◆ What is expected
Using the text on citizen deliberation in Europe, answer the following:
(a) Which three top issues emerged in the European Citizens Consultations?
(b) In which two broad domains did participants in the Tomorrow's Europe deliberations consider policy approaches?
(c) What should decision-makers be required to do if they reject the results of public deliberation?

The right answer to this question depends upon what citizens are asked to deliberate about, empirical issues of fair representation and group dynamics, and the relationship of a designed deliberation to the larger political process.

Second, what should participants talk about? A citizens' perspective on what?

Participants in the European Citizens Consultations developed an agenda of priorities they thought to be most important for Europe. Environmental and economic impacts of energy use, social conditions and supports for families, and the Union's foreign policy and immigration emerged as the three top issues.

In the Tomorrow's Europe deliberations, participants were asked to consider different policy approaches and the desirability of coordinating these approaches across member-states of the EU in two broad domains: (i) labor market and pension policies and (ii) the foreign policy role of the EU.

Both Tomorrow's Europe and the ECC deliberations thus asked for citizen per-spectives on a highly aggregated set of policy orientations. In retrospect, it appears that one limitation of the ECC deliberations is that policy-makers have found it difficult to utilize their results. After all, European agencies are already working, in various ways, on all of the issues raised by participants. In the future, other deliberations may address questions and options directly facing policy makers so that citizens' conclusions may be taken directly into account in current policy decisions.

But public deliberation should not be limited to the role of handmaiden to Brussels policy-makers. When elite consensus is at variance with the citizens' perspective, public deliberation should illuminate that gap.

Third, how should a citizens' perspective relate to public decision-making?

The ECC, Tomorrow's Europe, and the other Plan D initiatives of the European Commission treat citizen deliberation as a kind of consultation - decision-makers can accept or reject the results as they see fit.

If policy-makers ignore the results of such deliberations, they only exacerbate the legitimacy deficits that Plan D seeks to repair. Therefore, public deliberation should be more thickly connected to decision-makers. At minimum, the relevant group of decision-makers (identified as part of the design process of public deliberation) ought to be required to respond publicly to the citizens' perspective that emerges from some deliberation. That is, they ought to offer public reasons about how their decisions take into account the citizens' perspective and respond to it; if they reject the results of public deliberation, they should be required to explain why. The citizens who devote their time and energy to considering some public issues earn this minimum of ac-countability. It may be appropriate for some public deliberations to exercise decision-making authority over some domain rather than being merely consultative.

◆ Supplied information
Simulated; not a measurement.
{"formula": "YGaO3", "space_group": "Pnma", "property": "Seebeck coefficient against doping and temperature", "of": {"carriers": "holes"}, "method": {"name": "Boltzmann equation at a constant relaxation time, on r²SCAN's bands with spin–orbit coupling", "program": "The DFT code and BoltzTraP2 26.3.1", "known_error": "In our only tests with gaps over 1 eV in r²SCAN, on three oxides and TiCoSb, whose gaps reach 2.2 eV, it fell short of all 14 measured coefficients, typically by a third."}, "notes": ["BoltzTraP2 interpolated the bands from 112 k-points that symmetry leaves distinct, and misses further points near the edges by about 3 meV.", "Each mass is that of one parabolic band with as many holes and the same conductivity or Seebeck coefficient.", "The values without an axis are for grains of all orientations side by side.", "While one sign of carrier conducts, the coefficient depends on how the relaxation time changes with energy, and not on its length. The second set of values has scattering in proportion to the density of states, which in doped crystals missed measurements by more, nearly always falling short, and sometimes had the wrong sign.", "Doping only moves the Fermi level in the static crystal's bands, which is crude at 10²¹ per cm³. Phonon drag and polarons are left out, and whether the crystal can be so doped or so heated isn't calculated.", "The remaining notes are on the crystal's structure and ground state.", "The gap in r²SCAN is typically 20 to 30% too narrow, by our tests."], "caution": "Some of these results are doubtful; see the notes after them.", "values": {"net_doping_per_cm3": [1e+18, 1e+19, 1e+20, 1e+21], "seebeck_coefficient_microvolt_per_K": {"300 K": [720, 523, 334, 182], "600 K": [854, 655, 458, 266], "900 K": [904, 706, 508, 311]}, "seebeck_coefficient_with_scattering_by_density_of_states_microvolt_per_K": {"300 K": [576, 378, 187, 37], "600 K": [729, 531, 334, 149], "900 K": [810, 612, 414, 222]}, "seebeck_coefficient_by_axis_microvolt_per_K": {"a": {"300 K": [758, 561, 368, 194], "600 K": [856, 658, 460, 264], "900 K": [902, 703, 505, 308]}, "b": {"300 K": [689, 492, 304, 166], "600 K": [849, 651, 454, 266], "900 K": [903, 705, 507, 311]}, "c": {"300 K": [759, 561, 369, 196], "600 K": [861, 663, 465, 270], "900 K": [910, 712, 514, 317]}}, "conductivity_over_relaxation_time_1e18_per_ohm_m_s": {"300 K": [0.0072, 0.072, 0.69, 5.4], "600 K": [0.0037, 0.037, 0.37, 3.5], "900 K": [0.0027, 0.027, 0.27, 2.6]}, "conductivity_over_relaxation_time_by_axis_1e18_per_ohm_m_s": {"a": {"300 K": [0.006, 0.06, 0.59, 5.4], "600 K": [0.0036, 0.036, 0.36, 3.4], "900 K": [0.0026, 0.026, 0.25, 2.5]}, "b": {"300 K": [0.012, 0.12, 1.1, 7.6], "600 K": [0.0054, 0.054, 0.54, 4.9], "900 K": [0.0038, 0.038, 0.38, 3.7]}, "c": {"300 K": [0.0036, 0.036, 0.35, 3.2], "600 K": [0.0022, 0.022, 0.22, 2.1], "900 K": [0.0016, 0.016, 0.16, 1.5]}}, "fermi_level_below_the_valence_band_top_eV": {"300 K": [-0.14, -0.08, -0.02, 0.05], "600 K": [-0.38, -0.26, -0.14, -0.02], "900 K": [-0.64, -0.46, -0.28, -0.1]}, "conductivity_mass_in_electron_masses": {"300 K": [3.9, 3.9, 4.1, 5.2], "600 K": [7.5, 7.5, 7.6, 8.2], "900 K": [11, 11, 11, 11]}, "seebeck_mass_in_electron_masses": {"300 K": [5.8, 5.8, 6.2, 8.2], "600 K": [8.1, 8.1, 8.2, 8.3], "900 K": [8.0, 8.0, 8.0, 8.0]}, "highest_power_factor_over_relaxation_time_1e10_W_per_m_K2_s": {"300 K": 18, "600 K": 24, "900 K": 25}, "doping_at_that_power_factor_per_cm3": {"300 K": 1e+21, "600 K": 1e+21, "900 K": 1e+21}, "seebeck_coefficient_at_that_power_factor_microvolt_per_K": {"300 K": 182, "600 K": 266, "900 K": 311}, "gap_of_these_bands_eV": 4.8}, "structure": {"cell": {"a": 5.535, "b": 7.547, "c": 5.256}, "sites": [["Y", "4c", 0.0671, 0.25, 0.4821], ["Ga", "4a", 0, 0, 0], ["O", "4c", 0.4651, 0.25, 0.6057], ["O", "8d", 0.197, 0.5543, 0.6952]], "relaxed_in": "r²SCAN", "starting_structure": "a calculated one from the Materials Cloud three-dimensional crystals database, as copied in the data set Massive Atomic Diversity"}, "ground_state": {"method": "r²SCAN", "program": "dft", "energy_above_hull_meV_per_atom": 31, "magnetic_order": "none"}, "notes_on_the_results": {"notes": ["The bands have a gap of 4.80 eV, against a gap of 4.81 eV without spin–orbit coupling.", "Within 0.3 eV of their top, the valence bands have maxima at Γ (one valley), at the zone-boundary point k = (0.5, 0, 0.5) (one valley, shared by 2 bands, 0.06 eV lower), at Γ (one valley, 0.07 eV lower), at Γ (one valley, 0.11 eV lower) and further off at other points. Here k is in the reciprocal axes of the conventional cell. Valleys with a barrier of under 15 meV between them count as one.", "The highest power factor is sought among the dopings of 10¹⁷ to 10²¹ per cm³ that give the coefficient the carriers' own sign, and leave the Fermi level within 0.5 eV of the gap. At 300, 600 and 900 K it is still rising at one of those limits."]}, "run_times": {"this_property": ["r²SCAN+SOC single point with band energies, 3 runs (20 atoms, 54 k-points): from 60 s (bands at 25 k-points) to 99 s (bands at 66 k-points) on 16 vCPUs (AMD EPYC), summing to 3.8 min.", "BoltzTraP2, band interpolation and Boltzmann transport (20 atoms, 18 bands, 112 irreducible k-points): 6 s on 4 vCPUs (AMD EPYC).", "BoltzTraP2, band interpolation and search for valleys (20 atoms, 18 bands, 112 irreducible k-points): 3 s on 4 vCPUs (AMD EPYC).", "Together these used 62 vCPU-minutes."]}}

◆ Result of the exercise
(a) Environmental and economic impacts of energy use; social conditions and supports for families; and the Union's foreign policy and immigration.
(b) Labor market and pension policies, and the foreign policy role of the EU.
(c) Explain why.